I was recently upgrading lots of worker nodes from 8.6.1 to 8.6.2, and found that despite having:

MASTER_NEW_BINARY_RESTART=PEACEFUL

jobs were being killed on some (but not all) of the worker nodes. I then noticed that "condor_reconfig" randomly fails.

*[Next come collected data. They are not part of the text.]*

Hg2AsF6 in I4/mmm, no. 139 by r²SCAN+rVV10 => formation enthalpy -1.74 eV per atom
Sn7Al2Pt3Lu4Dy6Ce2O42 in P-3m1, no. 164 by r²SCAN (remark: 4f levels left out) => calculated band-gap energy 0.37 eV
hafnium tungsten oxide HfW3O8 in P3m1, no. 156, temperature: 300, grain: 50, mass of: Hf, mass: 47.9 by Boltzmann equation in r²SCAN+U, with Hf's mass set to 47.9 => κl,avg (grain size 50 nm, T = 300 K, BTE/r2SCAN+U, mass of one species changed) 6.43 W m-1 K-1
Ag3SbTe4 in I-42m, no. 121, (110) face by r²SCAN (remark: perhaps lowered by a distortion) => surface energy σ 0.24 J/m^2
HBO2 (metaboric acid) in P21, no. 4 by r²SCAN => max. k_t² 7.4 %, highest longitudinal piezoelectric charge constant 6.0 pC/N, e33,max 0.91 C/m², maximum e31,f 0.84 C/m², highest longitudinal piezoelectric g constant 86.6 mV m/N, max. harvester FoM e31,f²/ε 13.0 GPa
lanthanum tin telluride La2SnTe in P4/mmm, no. 123, spin-orbit: if heavy by the bands' velocities (r²SCAN, with PBEsol's spin-orbit correction) => plasma energy ħω_p (r2SCAN) 1.96 eV
BeF2 in P42/nmc by HSE06 => calculated band-gap energy 11.22 eV
LuBO3 (lutetium borate) in Imma, no. 74, (121) face by r²SCAN (remark: perhaps lowered by a distortion) => surface energy σ 0.12 J/m^2
La2AsCl2 in R-3m, no. 166, gap: HSE06, wavelength: 193, period: 100, width: 30, height: 150 by Meep, on r²SCAN => WGP extinction ratio at 193 nm 36.6 dB, wire-grid transmission for the passed polarisation at 193 nm 27 %
Al2GaZnRbP4 in R3m, no. 160, temperature: 300 by Boltzmann equation in PET-MAD, on a structure that the potential relaxed and DFT didn't => mean lattice thermal conductivity κL at room temperature (BTE, machine learning potential) 8.89 W m-1 K-1, phonon thermal conductivity in the direction of highest conductivity at room temperature from Boltzmann transport calculations with an ML potential 12.50 W m-1 K-1, smallest principal value of the MLIP-based BTE lattice thermal conductivity tensor at room temperature 1.69 W m-1 K-1, highest-to-lowest directional ratio of lattice thermal conductivity κl at room temperature obtained by solving the BTE with a machine learning potential (MLP) 7.41, isotropic average of κl at room temperature in the absence of isotopic disorder (MLFF-based Boltzmann transport calculation) 9.08 W m-1 K-1, mode-averaged relative phonon linewidth ⟨Γ/ω⟩ (MLFF + BTE, 300 K) 0.94 %
LiVS2 (lithium vanadium disulfide) in P63/mmc, no. 194, temperature: 300, mass of: Li, mass: 23.0 by Boltzmann equation in r²SCAN, with Li's mass set to 23 (remark: without scattering by spins) => directionally averaged κL at room temperature from the r2SCAN phonon BTE with one element's mass altered 7.00 W m-1 K-1, maximum directional κL at room temperature from the r2SCAN phonon Boltzmann transport equation with one element's mass modified 8.98 W m-1 K-1, smallest principal component of the lattice thermal conductivity tensor at room temperature from the Boltzmann transport equation with r²SCAN and a modified mass for one element 3.04 W m-1 K-1, κL,max/κL,min at room temperature (r²SCAN, BTE, mass of one element modified) 2.96, orientationally averaged lattice thermal conductivity κl at room temperature with monoisotopic elements and mass substitution on one species (Peierls–Boltzmann equation, r2SCAN) 7.18 W m-1 K-1, BTE-calculated LTC along the a axis at room temperature using r2SCAN with one element assigned a different mass 8.98 W m-1 K-1
SnTe2 (tin ditelluride) in P-3m1, no. 164, (01-12) face by r²SCAN+rVV10 => work function Φ 5.29 eV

Here's an example running it 4 times on a worker node:

[root@lcg1377 ~]# condor_reconfig
Sent "Reconfig" command to local master
[root@lcg1377 ~]# condor_reconfig
Sent "Reconfig" command to local master
[root@lcg1377 ~]# condor_reconfig
Sent "Reconfig" command to local master
[root@lcg1377 ~]# condor_reconfig
ERROR
AUTHENTICATE:1005:Failed to securely exchange session key
Can't send Reconfig command to local master

And with the "-debug" option:

[root@lcg1377 ~]# condor_reconfig -debug
05/15/17 19:41:12 condor_read() failed: recv(fd=3) returned -1, errno = 104 Connection reset by peer, reading 5 bytes from <X.X.X.X:9618>.
05/15/17 19:41:12 IO: Failed to read packet header
05/15/17 19:41:12 SECMAN: required authentication with <X.X.X.X:9618> failed, so aborting command DC_RECONFIG_FULL.
ERROR
AUTHENTICATE:1005:Failed to securely exchange session key
Can't send Reconfig command to local master

Today I upgraded the central managers to 8.6.2, and just noticed large numbers of "Failed to securely exchange session key" errors in CollectorLog and NegotiatorLog. Despite these frequent errors things are generally working fine.

We are using FS and PASSWORD authentication.

Has anyone else seen this? With 8.4.x I don't ever remember seeing issues like this.

Thanks,
Andrew.